3) At this point it sounds like your coolant is working OK. I'd recommend you do the following ..... check the coolant level in the reservoir to be sure it is at least above the MINIMUM level, maybe even mark the level with a grease pencil or some other mark you can erase easily. Then take the car and do a "highway run" .... get out on a freeway or highway and do at least a 10 or 15 minute drive at legal speeds ... 60 ... 65 .... 70 ... (obviously watching your temp gauge) then come back home and let engine cool. Check level of coolant once engine has cooled again. If the level has dropped, you are still getting air out of the system .... if the temps and level were normal during and after the run ... I'd say you got all the air out.
4) As Bugs Bunny would say ... unlax .... you haven't hurt the engine. It sounds like the "problem" is probably fixed. Next time you do a flush consider this .....
* After the first "fill" of coolant, fill the reservoir to the top and instead of just letting the car sit and idle, take it out and drive it around the block until the ECT hits about 200 to 220 .... then park the car and let it cool. The reservoir will probably be pretty low to empty at this point. Once the engine has cooled (couple of hours with the hood open) top up the reservoir and do another "drive around the block until you are dizzy" .... I'll bet that second drive will lower the reservoir, but it won't empty it. The cooling system seems to prefer being "driven" than just sitting idling ..... it gets air out more efficiently with a "high flow" rate than a "low flow" rate.
unlax dude ...
You haven't done anything wrong .....
Here's what I did: Start engine, put rag around upper hose at thermostat housing, then CAREFULLY squeeze hose clamp with pliers and wiggle hose till you hear air escaping ( For me this purged majority of trapped air)
Release clamp, and let engine idle. Watch coolant tank and you should see air bubbles rising from bottom. When bubbles quit, you are good to go. Top off tank after engine cools down. My coolant level is about 3/4" inch down in visible area of tank when cold.
I doubt if you hurt anything.
Update: what admiral94 says below is great advice. Keep cap tight.
Last edited by 22vette; May 11, 2008 at 12:01 AM.


With all the talk about bleeding the coolant system and not having any air in the system, one thing that is forgotten is that pressure is needed to move internal air pockets around, and air is needed to help build that pressure.
Also, overfilling the coolant system will actually prevent trapped air from moving around to the expansion tank.
Water in of itself does not compresses easily, whereas air does. If you study the pressure tank, you will note its design is intended to maintain air in the top of the tank which can provide much needed pressure to help both move air pockets around within the engine (to the tank), as well as prevent spot boiling, which can happen throughout the engine and create pockets of air where there may not have been any to begin with.

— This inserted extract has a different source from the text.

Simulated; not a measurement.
{"formula": "CaSe", "space_group": "Fm-3m", "property": "barrier to an ion's migration", "of": {"ion": "Ca", "charge": 2, "mechanism": "vacancy", "path": "the easiest"}, "method": {"name": "r²SCAN+rVV10 in a supercell, on paths from nudged elastic bands in the learned potential PET-MAD", "program": "The DFT code, with UPET 0.3.1 and ASE 3.30 for the paths", "known_error": "For doubly charged ions in crystals without moments we have compared only four barriers with measurements, which plain r²SCAN missed by 0.1 to 0.3 eV, three of them too low."}, "notes": ["The barrier is the least energy, above the lowest form of one isolated vacancy, at which the hops that were found join into an endless path. The energy to make the vacancy, its binding to other defects, and zero-point motion are left out.", "The supercell has 54 atoms and repeats every 12.5 Å, with the crystal's lattice held. The vacancy is made by removing Ca²⁺, against a uniform background charge, so no polaron goes with it.", "The potential's own figures, the neighbours at the saddle and the size corrections come from structures that the learned potential PET-MAD relaxed and DFT didn't. The potential was trained on r²SCAN, and has no notion of charge.", "Each energy has its own size correction, for the strain between the defect and its periodic copies, which the potential finds in a cell of 324 atoms. By a sum over point charges, the charge's interaction with its copies makes the barrier too high by about 0.8 eV divided by the static permittivity, which wasn't calculated.", "Fixed settings of the search for hops, unless a run says otherwise: BFGS relaxes the defect's forms to 0.015 eV/Å or for 150 steps, whichever comes first. Each hop is first relaxed halfway along, in up to 5 of the roomiest ways past the atoms in between. Only hops that may bear on a barrier, and a few more, get a band, by one of those ways. Another way gets one only if its middle lies below that band's top, so a lower way can be missed. A band starts with 5 to 9 images between its ends, and has springs of 1 eV/Å² and the improved tangent. FIRE moves it to 0.3 eV/Å or for 25 steps, and then, with its top image climbing and looser limits for the others, to 0.04 eV/Å or for 80 steps. A band that passes a resting place is split there. A top image that hasn't settled is then moved on its own, by BFGS. A hop is given up if its ends relax to other places, if over 0.12 eV/Å is left on its top image, or if an atom jumps over 2.2 Å between images. In a larger cell BFGS relaxes each form and saddle to 0.01 eV/Å or for 110 steps, with a saddle kept from moving along its unstable mode, or along its band if none is found. It counts as lost there if its fastest atom's distance to one of its 4 nearest neighbours changes by over 0.3 Å. Any band still running 120 minutes into the search is stopped, and so is any relaxation at 180 minutes.", "Fixed settings of the denser bands in PET-MAD: up to 12 hops that still have no saddle, and may decide the easiest path or the barrier that was asked for, get such bands from two starts, and keep the lower. Those have 7 to 35 images between their ends, whatever number the run has set, and springs of 5 eV/Å². FIRE moves them whole for up to 250 steps, and only then do their top images climb, by BFGS. They are given up 220 minutes into the search, and in this potential the search's other two limits on time are 180 minutes longer than usual.", "Fixed settings of DFT's correction of a hop: it takes up to 10 quasi-Newton steps, which start from the potential's force constants and move no atom over 0.2 Å. They end once the next is predicted to change the energy by under 0.02 eV, or 0.06 after the last that is allowed, and that change is added. A saddle whose first forces reach 0.15 eV/Å (rms) is also tested by a step off it, if any step is left.", "The remaining notes are on the crystal's structure and ground state.", "The gap in r²SCAN+rVV10 is typically 20 to 30% too narrow, by our tests."], "caution": "Some of these results are doubtful; see the notes after them.", "structure": {"cell": {"a": 5.908}, "sites": [["Ca", "4a", 0, 0, 0], ["Se", "4b", 0.5, 0.5, 0.5]], "relaxed_in": "r²SCAN+rVV10", "starting_structure": "a measured one from the Crystallography Open Database"}, "values": {"barrier_eV": 1.81, "path_crosses_the_crystal": "in all three directions", "hops_calculated_in_DFT": [{"between": "two Ca sites", "length_Å": 4.18, "direction": "along ⟨110⟩", "saddle_above_the_lowest_form_eV": 1.81}], "neighbours_of_the_moving_ion": {"at_the_limiting_saddle": "2 Se at 2.62 Å, 4 more Se at 3.40 to 3.44 Å and 4 Ca at 3.69 Å", "nearest_other_atom_there": "Se at 4.70 Å", "nearest_Se_there_had_they_not_moved": "2.09 Å", "nearest_Se_when_it_is_on_its_lattice_site": "6 at 2.95 Å"}, "size_correction_in_the_barrier_eV": -0.1, "by_the_learned_potential_alone": {"barrier_eV": 1.79, "energies_along_the_limiting_hop_without_size_correction_eV": [0.0, 0.32, 0.98, 1.6, 1.89, 1.68, 1.06, 0.34, 0.0], "limiting_hop_bows_by_Å": 0.0}}, "ground_state": {"method": "r²SCAN+rVV10", "program": "dft", "energy_above_hull_meV_per_atom": 0, "magnetic_order": "none"}, "notes_on_the_results": {"notes": ["For the vacancy and the saddle, DFT's energy is that of a structure which the potential relaxed and DFT didn't, since DFT's forces on it were already small.", "On the potential's vacancy and saddle, r²SCAN+rVV10 found forces of 0.04 eV/Å (rms), for which the change from relaxing, under 0.02 eV, was only estimated.", "In the supercell the potential has 1.89 eV for the saddle that limits its own easiest path, and on the same structures, with no atom moved, a second potential, PET-OMat, has 1.75 eV.", "The search follows a limited number of forms and hops, and can miss a lower path. Of 2 candidate hops, 1 was followed to a saddle. The search dropped 1 of the 2 beforehand, for lying over about 5 eV halfway or for sliding to another resting place."]}, "run_times": {"this_property": ["The learned potential PET-MAD, relaxations and nudged elastic bands for a vacancy's hops, then single points of the smaller cell in PET-OMat (53 atoms, at least 1 path, minima and saddles relaxed again with 323 atoms): 87 s on 16 vCPUs (AMD EPYC).", "The learned potential PET-MAD, finite-difference Hessian to precondition DFT's steps, 2 runs (53 atoms): 48 to 49 s each on 4 vCPUs (AMD EPYC).", "r²SCAN+rVV10 single point, 2 runs (53 atoms, 1 k-point, charged cell): 30 to 33 s each on 4 vCPUs (AMD EPYC).", "Together these used 34 vCPU-minutes."]}}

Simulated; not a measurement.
{"formula": "Ag2O3", "space_group": "Fdd2", "property": "surface energy and band edges", "of": {"face": "(1 0 0)", "terminations": ["half a plane of O, with O at 0.18 Å and Ag at 1.23 Å beneath it as cut", "half a plane of O, with O at 0.18 Å and Ag at 1.23 Å beneath it as cut"]}, "method": {"name": "r²SCAN on a slab, with HSE06 for the band edges that are marked so", "program": "dft", "known_error": "We haven't tested such a face's values against measurement."}, "notes": ["The cut leaves half of one plane on each side, and a face that ends in a whole plane can have very different values.", "The slab's two sides end in the same planes, but their atoms may lie differently, so its energy and stress are their means, and any pair of numbers has one for each.", "The slab is bare and stoichiometric. A learned potential (PET-OMat) chose its cut and starting positions, from which r²SCAN relaxed it, with its middle held. A reconstruction may have been missed.", "The remaining notes are on the crystal's structure and ground state.", "In our tests on oxides and fluorides of Cu or Ag that is beyond divalent, the gap in r²SCAN was typically 45 to 65% narrower than HSE06's, which may itself be too wide."], "caution": "Some of these results are doubtful; see the notes after them.", "values": {"mean_surface_energy_J_per_m2": 1.15, "ionisation_energy_eV": null, "electron_affinity_eV": null, "mean_tensile_surface_stress_averaged_over_directions_N_per_m": 0.4, "outer_atoms_move_out_from_slab_middle_A": [{"O": -0.32}, {"O": -0.12}]}, "structure": {"cell": {"a": 10.497, "b": 12.904, "c": 3.694}, "sites": [["Ag", "16b", 0.1175, 0.2035, 0], ["O", "8a", 0, 0, 0.0864], ["O", "16b", 0.0173, 0.3323, 0.1198]], "relaxed_in": "r²SCAN", "starting_structure": "a measured one from the Crystallography Open Database", "slab": {"atoms": 80, "thickness_A": 21.0, "surface_cell": {"a": 6.71, "b": 7.39, "gamma": 74.0}}}, "ground_state": {"method": "r²SCAN", "program": "dft", "energy_above_hull_meV_per_atom": 86, "magnetic_order": "none"}, "notes_on_the_results": {"notes": ["Once relaxed, the slab seems to have an electric field inside, which tilts its levels from one face to the other. So its levels are unreliable, and aren't given as values.", "Relaxing forms new Ag–O bonds of 1.96 Å in place of severed ones.", "It moves O atoms by up to 2.7 Å, so the values are of a face that has rearranged, and may no longer end as it was cut.", "The slab has a gap of at most 0.2 eV, because its faces have states of their own or charge passes between them. Moments or a larger reconstruction could widen the gap and lower the energy.", "The cut breaks 12.6 Ag–O (1.96 to 2.05 Å) bonds per nm², besides 8.4 Ag–O (2.73 Å) contacts, for the two new faces together."]}, "run_times": {"this_property": ["The learned potential PET-OMat, first guess at the structure, which DFT may not use (10 atoms): 11 s on 4 vCPUs (AMD EPYC).", "The learned potential PET-OMat, screening and relaxations of candidate slabs, 3 runs (at most 128 atoms): from 76 s (1 face) to 6.5 min (13 faces) on 16 vCPUs (AMD EPYC), summing to 10 min.", "r²SCAN single point, 19 runs: from 19 s (20 atoms, 140 k-points) to 32 min (80 atoms, 72 k-points, cell with vacuum) on 16 vCPUs, summing to 2.3 h.", "r²SCAN single point, 5 runs: from 41 s (10 atoms, 288 k-points) to 2.4 min (20 atoms, 48 k-points, cell with vacuum) on 4 vCPUs, summing to 6.7 min.", "r²SCAN single point (120 atoms, 45 k-points, cell with vacuum): 14 min on 32 vCPUs (AMD EPYC).", "r²SCAN relaxation in a fixed cell, 7 runs (cell with vacuum): from 62 s (20 atoms, 24 k-points, 5 steps) to 54 min (80 atoms, 30 k-points, 10 steps) on 16 vCPUs, summing to 98 min.", "r²SCAN single point with band energies, 3 runs (cell with vacuum): from 98 s (30 atoms, 48 k-points, bands at 46 k-points) to 34 min (80 atoms, 72 k-points, bands at 20 k-points) on 16 vCPUs (AMD EPYC), summing to 40 min.", "r²SCAN single point with band energies (10 atoms, 192 k-points, bands at 1 k-point): 17 s on 4 vCPUs (AMD EPYC).", "HSE06 single point with band energies (10 atoms, 192 k-points, bands at 5 k-points): 2.1 min on 16 vCPUs (AMD EPYC).", "HSE06 single point, 3 runs (cell with vacuum): from 1.8 min (20 atoms, 15 k-points) to 51 min (60 atoms, 9 k-points) on 16 vCPUs (AMD EPYC), summing to 59 min.", "Together these used 100 vCPU-hours.", "These runs were for 6 cuts of its faces together."]}}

If the cap is not being put on immediately, but being left off until the water starts to expand out of the tank, it could delay the pressure build-up and actually cause overheating by allowing the vapor in the block to expand and block the water flow, before the tank pressure builds and counteracts/pushes any air trapped in the block.
I suspect that some of the overheating problems some folks are having is by not putting the cap on immediately to build up pressure and prevent spot boiling in the block/head, along with helping move any 'air' within the system to the logical collection point, the pressure tank.
Regarding your concern about engine damage, not sure about that, but if the thermostat sat in the 260 degree water, there is a chance its life may have been shortened, or its abilility to fully open, reduced.
So, you might consider changing the thermostat, especially if you didn't to begin with.